Healthy barley's nutty flavor adds a special touch to basic vegetables, and leftovers are perfect for this stew since almost any vegetable works well. Beans incorporate a delicious creamy characteristic to the taste and add a ton of nutrients. This soup is very high in fiber as well and should fill you for hours!
This soup is vegan when using vegetable stock or water. It's very tasty while being low in fat and calories, free of cholesterol, and high in nutrients. It's very filling and great as a light fall dinner with a salad and some crusty bread, or as an appetizer, snack, or lunch. Tastes great with crackers!
Ingredients
1 cup uncooked barley
1 cup beans
(I used black beans that soaked while I was at work for 8+ hours)
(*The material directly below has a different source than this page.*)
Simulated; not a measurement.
{"subject": "The ideal tensile strength of the (101)[010] symmetric tilt boundary of WSi2 (C11b)", "series": ["Tensile strength of grain boundaries in WSi2 (C11b): symmetric tilt about [010]", "Tensile strength of grain boundaries in WSi2 (C11b): twins by 180° about the boundary's normal", "Tensile strength of the (101)[010] symmetric tilt boundary in C11b crystals"], "method": "Plane-wave PAW DFT in VASP 6.6.1 (our patched build r10), at 0 K, without vibrations or spin–orbit coupling. A periodic bicrystal is stretched along its boundaries' normal, with its width held at the bulk's and no shear strain, and its atoms are relaxed at each step. The strength is the highest normal stress on that path. r²SCAN, PBEsol and RPBE each have a path of their own, on their own lattice and with their own random shaking. The cell is too small for a crack or a dislocation to start locally, so this is an ideal strength, far above a real one. The cell has 24 sites, is 3.2 Å across at its narrowest, and has two equivalent boundaries about 12 Å apart. Their starting form was proposed by a search on potentials, relaxed by DFT in our DFT code, and scaled to VASP's lattice. Strains count from that clean cell's height. The steps are of 3% strain, until the stress has fallen by a fifth, or for three steps after its highest. Two more, of 1.5% and 0.75%, then start from the highest point so far. Each step's start is shaken by 0.02 Å, and relaxed without symmetry, by an optimiser of ours, to 0.008 eV/Å, or until its stress is 30% under the highest. So a stress that is marked as not fully relaxed shows only where we stopped, and might have fallen to nothing. No test for saddles follows, and the highest point usually lies slightly past an instability. The perfect crystal is stretched along the same direction, but unshaken and in its smallest cell, so no slip or longer wave can lower its strength. The datasets are Si and W_sv, the cutoff is 450 eV, and the Gaussian smearing is 0.15 eV. The bicrystal's mesh is 10×7×1. Stresses are corrected for the basis's own (Pulay) stress, which was found from the bulk's energies, and is +0.0 GPa in r²SCAN. The k-points that are listed for the lattice's runs are counted before the crystal's symmetry reduced them. The paths have no spin. r²SCAN's highest point is also solved from a start with parallel moments on its transition metals, though a rough first run in PBEsol can remove weak ones.", "known_errors": "In our tests, other shaking and a finer k-mesh changed 15 strengths of six boundaries by a median 2%, but one by over 10% (Cu with Bi), and moved Cu's stresses before the peak by up to 9% of its strength. Merely rerunning an Ir boundary that rearranges changed its strength by up to 12%. Nine of ten highest points that we tested in PBEsol were saddles, which gave way when nudged. An earlier step that held was 2 to 6% lower, or 13% in Cu with Bi. Doubling the cell's narrow side lowered the strength of Mo's Σ5 (310) by 11%, and made the Σ3 (111) of Mo and W give way sooner too, but didn't change that of NiAl's Σ5 (310). A second code, our DFT code, with the unstretched cell's height and shear relaxed, gave seven r²SCAN strengths from 5% lower to 0.5% higher.", "lab_check": "Ideal strengths of grain boundaries have no lab check, as real ones fail from flaws at far lower stresses.", "the_perfect_crystal": {"strain_percent_and_stress_GPa": {"r²SCAN": [[0.0, 0.0], [3.0, 13.0], [6.0, 23.4], [9.0, 31.4], [12.0, 37.2], [15.0, 41.4], [18.0, 44.0], [21.0, 45.2], [24.0, 45.6], [24.75, 45.5], [25.5, 45.3], [27.0, 44.7], [30.0, 30.9, "not fully relaxed"]], "PBEsol": [[0.0, 0.4], [3.0, 13.1], [6.0, 23.1], [9.0, 30.7], [12.0, 36.1], [15.0, 40.0], [18.0, 42.4], [21.0, 43.5], [24.0, 43.6], [24.75, 43.5], [25.5, 43.3], [27.0, 42.7], [30.0, 38.8], [33.0, 26.4, "not fully relaxed"]], "RPBE": [[0.0, 0.2], [3.0, 11.9], [6.0, 21.1], [9.0, 28.0], [12.0, 32.9], [15.0, 36.4], [18.0, 38.6], [21.0, 39.6], [24.0, 39.6], [24.75, 39.5], [25.5, 39.3], [27.0, 38.5], [30.0, 30.6]]}, "strength_GPa": {"r²SCAN": 45.6, "PBEsol": 43.6, "RPBE": 39.6}, "r²SCAN_at_the_highest_stress": {"mean_sideways_stress_GPa": 15.5, "shear_stress_on_the_plane_GPa": 0.5}}, "the_boundary": {"strain_percent_and_stress_GPa": {"r²SCAN": [[0.0, 0.2], [3.0, 13.2], [6.0, 23.6], [9.0, 31.6], [12.0, 37.3], [15.0, 40.7], [15.75, 41.2], [16.5, 25.7, "not fully relaxed"], [18.0, 28.1, "not fully relaxed"]], "PBEsol": [[0.0, 0.5], [3.0, 13.0], [6.0, 23.0], [9.0, 30.5], [12.0, 35.6], [15.0, 38.4], [15.75, 23.9, "not fully relaxed"], [16.5, 26.9, "not fully relaxed"], [18.0, 24.6, "not fully relaxed"]], "RPBE": [[0.0, 0.4], [3.0, 12.0], [6.0, 21.2], [9.0, 27.9], [12.0, 32.5], [15.0, 34.8], [15.75, 24.1, "not fully relaxed"], [16.5, 22.8, "not fully relaxed"], [18.0, 23.6, "not fully relaxed"]]}, "strength_GPa": {"r²SCAN": 41.2, "PBEsol": 38.4, "RPBE": 34.8}, "r²SCAN_at_the_highest_stress": {"mean_sideways_stress_GPa": 11.7, "shear_stress_on_the_plane_GPa": 0.0}, "r²SCAN_structures": {"most_stretched_bond": {"atoms": "Si–Si", "length_A": {"at_0_percent": 2.25, "at_the_highest_stress": 2.51}, "its_nearer_atom_from_a_boundary_A": 1.1}, "roomiest_hole": {"at_0_percent": {"radius_to_the_nearest_nucleus_A": 2.1, "that_atom's_first_distance_from_a_boundary_A": 1}, "at_the_highest_stress": {"radius_to_the_nearest_nucleus_A": 2.2, "that_atom's_first_distance_from_a_boundary_A": 1}, "at_18_percent_not_fully_relaxed": {"radius_to_the_nearest_nucleus_A": 2.4, "that_atom's_first_distance_from_a_boundary_A": 2}}, "largest_sideways_slip_between_neighbours_A": {"at_the_highest_stress": 0.1, "at_18_percent_not_fully_relaxed": 0.4}}}, "result": {"strength_GPa": {"r²SCAN": 41.2, "PBEsol": 38.4, "RPBE": 34.8}, "change_from_the_perfect_crystal_percent": {"r²SCAN": -9.7, "PBEsol": -11.9, "RPBE": -12.2}, "agreement": "The methods span 15% of the highest strength. In PBEsol and RPBE it's weaker than the perfect crystal. In r²SCAN it's within 10% of the perfect crystal, which is too close to tell."}, "structure": {"about": "The bicrystal at its highest stress, relaxed in r²SCAN, in Cartesian Å. Its boundaries began near 0.5 and 0.0 of its height.", "cell": [[3.213, 0.0, 0.0], [-1.606, 4.221, 0.0], [0.0, 0.0, 27.671]], "atoms": ["W 2.41 0.39 -0.01", "Si -0.80 2.80 1.25", "Si 0.80 0.93 2.27", "W 0.80 3.34 3.52", "Si 2.41 1.54 4.67", "Si -0.81 3.90 5.74", "W 0.80 2.10 6.92", "Si 2.41 0.30 8.10", "Si -0.81 2.66 9.17", "W 0.80 0.86 10.33", "Si 0.80 3.27 11.56", "Si 2.41 1.41 12.58", "W -0.81 3.82 13.83", "Si 2.41 1.41 15.08", "Si 0.80 3.27 16.10", "W 0.80 0.86 17.33", "Si -0.81 2.66 18.49", "Si 2.41 0.30 19.56", "W 0.80 2.10 20.74", "Si -0.81 3.91 21.92", "Si 2.41 1.54 22.99", "W 0.80 3.34 24.14", "Si 0.80 0.93 25.39", "Si -0.80 2.80 26.41"]}, "run_times": ["r²SCAN stresses of the perfect crystal, for its lattice, in VASP (3 atoms): 4,385 s on 16 vCPUs (AMD EPYC).", "PBEsol stresses of the perfect crystal, for its lattice, in VASP (3 atoms): 1,190 s on 16 vCPUs (AMD EPYC).", "RPBE stresses of the perfect crystal, for its lattice, in VASP (3 atoms): 926 s on 16 vCPUs (AMD EPYC).", "r²SCAN relaxation in VASP, 9 runs (24 atoms): 287 to 1,159 s each on 32 vCPUs (AMD EPYC, Intel Xeon).", "r²SCAN single point from other starting moments in VASP (24 atoms): 366 s on 32 vCPUs (AMD EPYC).", "PBEsol relaxation in VASP, 9 runs (24 atoms): 129 to 658 s each on 32 vCPUs (AMD EPYC, Intel Xeon).", "RPBE relaxation in VASP, 9 runs (24 atoms): 126 to 791 s each on 32 vCPUs (AMD EPYC, Intel Xeon).", "r²SCAN relaxation in VASP, 13 runs (3 atoms): 102 to 497 s each on 16 vCPUs (AMD EPYC, Intel Xeon).", "r²SCAN single point from other starting moments in VASP (3 atoms): 247 s on 16 vCPUs (Intel Xeon).", "PBEsol relaxation in VASP, 14 runs (3 atoms): 42 to 140 s each on 16 vCPUs (AMD EPYC, Intel Xeon).", "RPBE relaxation in VASP, 13 runs (3 atoms): 45 to 148 s each on 16 vCPUs (AMD EPYC, Intel Xeon)."]}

5 cups water, vegetable broth, or stock
1 onion, chopped
5-6 large baby carrots, chopped or julienned
leftovers from the fridge
(almost anything will work, some examples: peas, carrots, broccoli, cauliflower, green beans, tomatoes, Brussels sprouts, corn, potatoes, etc)
seasonings of your choice
(I prefer about a teaspoon of minced garlic, a few dashes of turmeric, salt, sage, etc)
fresh herbs from your garden, if available, or dried herbs
(I love adding fresh basil and rosemary, but whatever you like will make it personal for your own tastes)
Directions .jpg)
Put the water/stock in a deep sauce pan and heat on medium. Add the barley and soaked beans. Let cook until boiling for about 15-20 minutes. While the beans and barley cook, chop the veggies and set aside.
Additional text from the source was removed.